Other investors include Andy Murray OBE; Michael Whitfield and Chris Bruce (founders of Thomsons Online Benefits); Bernie Sinniah (former managing director at Citi Bank); and Alwin Magimay (a former partner at McKinsey).
Designed for organisations that want to support teams with self-directed learning and the development of “business-critical” skills, HowNow is described as an integrated learning platform that autonomously curates learning resources, “business intelligence” and market insights that live in various internal and external sources.
The idea is to bring together these different learning resources — ranging from “nuggets” of knowledge shared by existing employees to internal data to external content libraries, blogs and podcasts — and match these to different job descriptions and employee skill-sets.
This is powered by a browser extension and integrations with Slack, Salesforce, HubSpot and more than 300 other apps. Machine-learning is also employed to push the right content to the right employee.
“Employers can also use HowNow to identify skills gaps within the company based on job market data, via HowNow’s real-time analytics and built-in certification,” adds the company. To achieve this, the platform claims to monitor more than 20,000 job specifications to understand the in-demand skills and requirements companies are searching for.
“Based on self-review, peer-review and real-time job market data we build the user’s skill profile as they onboard the platform,” explains HowNow co-founder and CEO Nelson Sivalingam. “Once in HowNow, they see learning recommendations based on assigned learning pathways, their role, skill requirements and internal benchmarks. This content is brought together from a variety of their internal sources (G Drive, Sharepoint, CRM, etc.), external sources (content libraries, blogs, podcasts, etc.) and the autonomously organised knowledge shared by their peers directly on HowNow.”

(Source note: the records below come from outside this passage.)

Estimated by a model fitted to DFT

crystal  functional  remark  work of interfacial separation [J m⁻²]
GdSb(100) [Fm-3m] with a TaMoN(001) [P4/nmm] overlayer  estimated r2SCAN+rVV10  -  1.91
Ga3PO7(11-20) [R3m] with a CeO2(111) [Fm-3m] overlayer  estimated r2SCAN+rVV10  -  1.4
YbIn(110) [Pm-3m] with an YSe(100) [Fm-3m] overlayer  estimated r2SCAN+rVV10  -  1.07
NaF(100) [Fm-3m] with a Rh(111) [Fm-3m] overlayer  estimated r2SCAN+rVV10  this method failed a lab check: work of separation  0.41
KBr(110) [Fm-3m] with a Mo2N(101) [I4_1/amd] overlayer  estimated r2SCAN+rVV10  this method failed a lab check: work of separation  0.7
Nb3Au(111) [Pm-3n] with an Er(0001) [P6_3/mmc] overlayer  estimated r2SCAN+rVV10  -  3.39
Xe(111) [Fm-3m] with a V6C5(0001) [P3_112] overlayer  estimated r2SCAN+rVV10  this method failed a lab check: work of separation  0.24
ZnSnSb2(101) [I-42d] with a TiW(110) [Fd-3m] [bcc (110)] overlayer  estimated r2SCAN+rVV10  this method failed a lab check: work of separation  2.45
Mo(110) [Im-3m] with a Ti5Te4(100) [I4/m] overlayer  estimated r2SCAN+rVV10  -  1.67
MoP2(111) [Cmc2_1] with a Bi(0001) [R-3m] overlayer  estimated r2SCAN+rVV10  -  0.79
Ca2ZnN2(001) [I4/mmm] with an YAlO3(100) [Pnma] overlayer  estimated r2SCAN+rVV10  -  0.9
Pnnm FeSe2(101) on P4/nmm LaOBr(001)  estimated r2SCAN+rVV10  -  0.58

Machine-learning estimates, not calculations

According to ML-HSE06, F migration by the vacancy mechanism in SiC [P63mc] (4H, on Si's site, paired with a vacancy of Si, charge +1) has a hopping barrier for long-range diffusion of 7.2 eV.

Estimated by a model fitted to DFT

Crystal; Theory; Remark; Work per unit area to separate the interface into two free surfaces [J/m^2]
I4/mmm In(101) on Fdd2 Sr3P4(100); ML-predicted r²SCAN+rVV10; this method failed a lab check: work of separation; 1.12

Surrogate-model predictions

crystal, space group, case, theory, result
4H-SiC, P63mc, Be on C's site next to O on C's site, ML-predicted HSE06, binding energy (positive if they attract) (Be_C(-2) + O_C(0) → Be_C–O_C(-2)) 0.85 eV
polar orthorhombic HfO2, -, strontium in place of one hafnium atom beside aluminum in place of one hafnium atom, estimated HSE06, binding energy for all-neutral constituents 1.45 eV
Estimated by a model fitted to DFT

crystal & space group & case & functional & result \\
\hline
monoclinic HfO2 & - & As_O-F_O complex & surrogate HSE06 & binding energy for E_F pinned at the host's own trapped hole's level -1.29 eV \\
zinc-blende InP & F-43m & B substituting for In directly beside the Sr_In substitutional defect & estimated HSE06 & energy gain upon B_In(0) + Sr_In(+1) → B_In–Sr_In(+1) 0.51 eV \\
diamond cubic Si & - & F_i-Fe_i pair & surrogate HSE06 & binding energy with the Fermi level at the conduction band's bottom 0.59 eV \\
tungstenite (WS2) & P63/mmc & Y replacing a W atom beside Ti on the W site & ML-HSE06 & pair binding energy at total charge -1 0.44 eV \\
α-quartz SiO2 & P3221 & N substituting for O as a nearest neighbour of an extra Cu atom between lattice sites & ML-predicted HSE06 & neutral complex dissociation energy 4.74 eV \\
InGaZnO4 & P2/m & complex of a Cd atom occupying an In site and a Nb atom occupying a Zn site, an ordered alloy & surrogate HSE06 & binding energy associated with Cd_In(-1) + Nb_Zn(+2) → Cd_In–Nb_Zn(+1) 0.72 eV \\
SiGe, ordered as zinc blende (the real alloy is random) & - & Lu on Ge's site next to P on Si's site & surrogate HSE06 & binding energy (attraction positive) for Lu_Ge(-1) + P_Si(+1) → Lu_Ge–P_Si(0) 0.89 eV \\
wurtzite GaN & - & nearest-neighbor pair of Mn at a Ga site and an I atom occupying a N site & ML-estimated HSE06 & reaction energy gain for I_N(+2) + Mn_Ga(0) → I_N–Mn_Ga(+2) 0.89 eV \\
HfZrO4 & Pc & C replacing an O atom next to Mn replacing a Zr atom, an ordered alloy & ML-predicted HSE06 & binding energy (positive if they attract) (C_O(+6) + Mn_Zr(+1) → C_O–Mn_Zr(+7)) 0.33 eV \\
In0.5Ga0.5As, with In and Ga in alternate (001) planes (the real alloy is mostly random) & - & complex of C in place of one As atom and substitutional Se on the As sublattice & ML-predicted HSE06 & E_B (neutral) 0.92 eV \\
4H-SiC & - & Pd occupying one Si site next to B occupying one Si site & ML-estimated HSE06 & energy gain upon B_Si(-1) + Pd_Si(0) → B_Si–Pd_Si(-1) 0.23 eV \\
monoclinic ZrO2 & P21/c & Sr occupying one Zr site directly beside a single O interstitial & ML-predicted HSE06 & binding energy associated with Sr_Zr(-2) + O_i(-2) → Sr_Zr–O_i(-4) -0.13 eV \\
alpha-Ge & - & first-neighbour pair formed by substitutional C on the Ge site and a single Te atom replacing Ge & surrogate HSE06 & binding energy associated with C_Ge(0) + Te_Ge(+2) + e⁻ → C_Ge–Te_Ge(+1) 0.17 eV \\
A-type La2O3 & - & Mg on La's site next to Y on La's site & ML-estimated HSE06 & binding energy, neutral complex from neutral partners 0.14 eV \\
β-Ga2O3 & - & nearest-neighbour pair of one Fe atom in place of a host Ga atom and an interstitial Cl atom & estimated HSE06 & E_B (neutral) 0.41 eV \\
C & Fd-3m & complex of a missing C atom and a Mn_i interstitial & ML-predicted HSE06 & binding energy of the pair in charge state +1 7.24 eV \\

Estimated by a model fitted to DFT

* Pnma Co2Si(100) on Pmmn CuTe(001): ML-predicted r²SCAN+rVV10 work of separation 2.14 J/m²
* Fm-3m TiN(100) on I41/amd WB(112): ML-predicted r²SCAN+rVV10 work of separation 2.91 J/m²
* P63/mmc Mg(0001) on Pnnm FeP2(001): ML-predicted r²SCAN+rVV10 (remark: this method failed a lab check: work of separation) work of separation 2.15 J/m²
* TiN(110) covered by TiAl(101): ML-predicted r²SCAN+rVV10 (remark: this method has passed no lab check, and failed one on pairs that react) work of separation 3.48 J/m²
* FeNi(100)/CaH2(001) stack: ML-predicted r²SCAN+rVV10 (remark: this method failed a lab check: work of separation) work of separation 1.76 J/m²
* Bi(0001)/NiGe(101) stack: ML-predicted r²SCAN+rVV10 work of separation 1.13 J/m²
* LaPb3(100)/KF(100) stack: ML-predicted r²SCAN+rVV10 (remark: this method failed a lab check: work of separation) work of separation 0.42 J/m²
* NiSi(011)/HgCdO2(11-1) stack: ML-predicted r²SCAN+rVV10 (remark: this method failed a lab check: work of separation) work of separation 2.39 J/m²
* R32 Ni3Se2(01-12) on P4/mbm V3B2(110): ML-predicted r²SCAN+rVV10 work of separation 3.94 J/m²
* P63mc CdBr2(0001) [4H polytype] on P-3m1 CaMg2N2(0001): ML-predicted r²SCAN+rVV10 work of separation 0.28 J/m²
* Ac2O3(0001)/Ge(111) stack: ML-predicted r²SCAN+rVV10 work of separation 1.15 J/m²
* AgYTe2(101)/BaPdS2(010) stack: ML-predicted r²SCAN+rVV10 work of separation 0.39 J/m²
* BaSnO3(110)/Ag2SeO4(011) stack: ML-predicted r²SCAN+rVV10 work of separation 1.46 J/m²
* CaMg2As2(10-11)/AgAlSe2(110) stack: ML-predicted r²SCAN+rVV10 work of separation 0.59 J/m²
* Nb2C(100)/CsO(011) stack: ML-predicted r²SCAN+rVV10 (remark: this method failed a lab check: work of separation) work of separation 2.99 J/m²
* Fd-3m Ti2C(111) on 6H SiC(0001)A: ML-predicted r²SCAN+rVV10 (remark: this method failed a lab check: work of separation) work of separation 5.58 J/m²
* Fd-3m LiGa(100) on Pm-3m TiIr3(100): ML-predicted r²SCAN+rVV10 work of separation 3.84 J/m²
* WP2(021)/ZrMo2(110) stack: ML-predicted r²SCAN+rVV10 work of separation 4.43 J/m²
* Pmc21 ScAlN2(010) [wurtzite (10-10)] on I41/amd GdVO4(110): ML-predicted r²SCAN+rVV10 work of separation 2.03 J/m²
* Sr-ended SrVO3(001) covered by NiAl(110): ML-predicted r²SCAN+rVV10 (remark: this method has passed no lab check, and failed one on pairs that react) work of separation 1.01 J/m²
* CoGe2(110)/cubic CdSe(110) stack: ML-predicted r²SCAN+rVV10 (remark: this method failed a lab check: work of separation) work of separation 1.21 J/m²
* ZrSi2(021)/MoP(0001) stack: ML-predicted r²SCAN+rVV10 work of separation 4.28 J/m²
* trigonal GeO2(01-11)/BaSe(100) stack: ML-predicted r²SCAN+rVV10 work of separation 1.09 J/m²
* Al2SiO5(101) covered by Ru(0001): ML-predicted r²SCAN+rVV10 (remark: this method failed a lab check: a work of adhesion's change between two substrates) work of separation 1.08 J/m²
These calculated values have been blurred a little, so none is exact

According to approximate HSE06, a Zn$_{Ga}$-Ca$_{Ga}$ pair in gallium nitride (remark: the host may rearrange around Ca_Ga–Zn_Ga(+1)) has an E$_{b}$ (positive means attraction) for E$_{F}$ at the VBM of 0.93 eV.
Machine-learning estimates, not calculations

tetragonal Pt₃Ge(101) on top of cubic YPd₃(100) by ML-predicted r2SCAN+rVV10 => interface separation energy 3.6 J/m2
hexagonal Be(101̄1) on top of tetragonal ZnSnP₂(110) by ML-predicted r2SCAN+rVV10 (remark: this method failed a lab check: work of separation) => interface separation energy 1.66 J/m2
hexagonal HfB₂(101̄1) on top of cubic Pd₁₆S₇(110) by ML-predicted r2SCAN+rVV10 => interface separation energy 3.4 J/m2
cubic SrHg(111) on top of tetragonal CuAlSe₂(103) by ML-predicted r2SCAN+rVV10 (remark: this method failed a lab check: work of separation) => interface separation energy 1.58 J/m2
orthorhombic K₂SO₄(100) on top of cubic MgAl₂O₄(111) by ML-predicted r2SCAN+rVV10 => interface separation energy 1.85 J/m2
cubic LuS(100) on top of cubic YNi₂(100) by ML-predicted r2SCAN+rVV10 => interface separation energy 1.94 J/m2
Pmmn Ag3Sn(001) on Fm-3m ScAs(100) by ML-predicted r2SCAN+rVV10 => interface separation energy 0.99 J/m2
W(100) [Im3̄m] on top of cubic Yb(100) by ML-predicted r2SCAN+rVV10 => interface separation energy 2.48 J/m2
orthorhombic FeAl₆(100) on top of tetragonal Ni₃P(100) by ML-predicted r2SCAN+rVV10 => interface separation energy 3.31 J/m2
P-6m2 TaN(11-20) on P41212 SiO2(101) by ML-predicted r2SCAN+rVV10 (remark: this method failed a lab check: work of separation) => interface separation energy 2.68 J/m2
orthorhombic Ti₃B₄(001) on top of tetragonal Pt₂Si(101) by ML-predicted r2SCAN+rVV10 => interface separation energy 3.52 J/m2
cubic YMg(100) on top of orthorhombic PtGe₂(110) by ML-predicted r2SCAN+rVV10 => interface separation energy 3.32 J/m2
Fm-3m Rh(111) on P63mc CuI(10-10) by ML-predicted r2SCAN+rVV10 (remark: this method failed a lab check: work of separation) => interface separation energy 1.81 J/m2
rhombohedral KBiS₂(101̄4) on top of cubic Ag₃PO₄(100) by ML-predicted r2SCAN+rVV10 => interface separation energy 0.84 J/m2
Cmcm YGe3(010) on Pnma Ca2Si(001) by ML-predicted r2SCAN+rVV10 (remark: this method failed a lab check: work of separation) => interface separation energy 1.51 J/m2
cubic Mo₃Ga(100) on top of cubic FeRh(100) by ML-predicted r2SCAN+rVV10 => interface separation energy 4.75 J/m2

Employees can then access these learning resources directly within the applications they already work with and receive contextually relevant suggestions powered by HowNow’s “AI.” “For example, they can be in Slack and search all of their learning resources directly from their using the HowNow Slack app,” says Sivalingam. “They can also convert a message from a colleague into a nugget that will get stored and autonomously organised in HowNow.”
Similarly, Sivalingam says that, via HowNow, client-facing teams are able to access up-to-date product knowledge, business intelligence and market insights directly within their inbox, CRM and help desk, which enables them to reduce customer response times.
“Fast-growing companies like GymShark are able to capture the knowledge in the heads of their internal subject matter experts by giving them a quick and easy way to share knowledge, build a glue between scattered content, avoid repeat questions and get everyone on the same page,” he adds.
To that end, I’m told that more than 500,000 users currently use HowNow within over 125 businesses. These range from SMEs to larger organisations, across 14 different countries. A classic SaaS play, the startup generates revenue through a licence fee per user.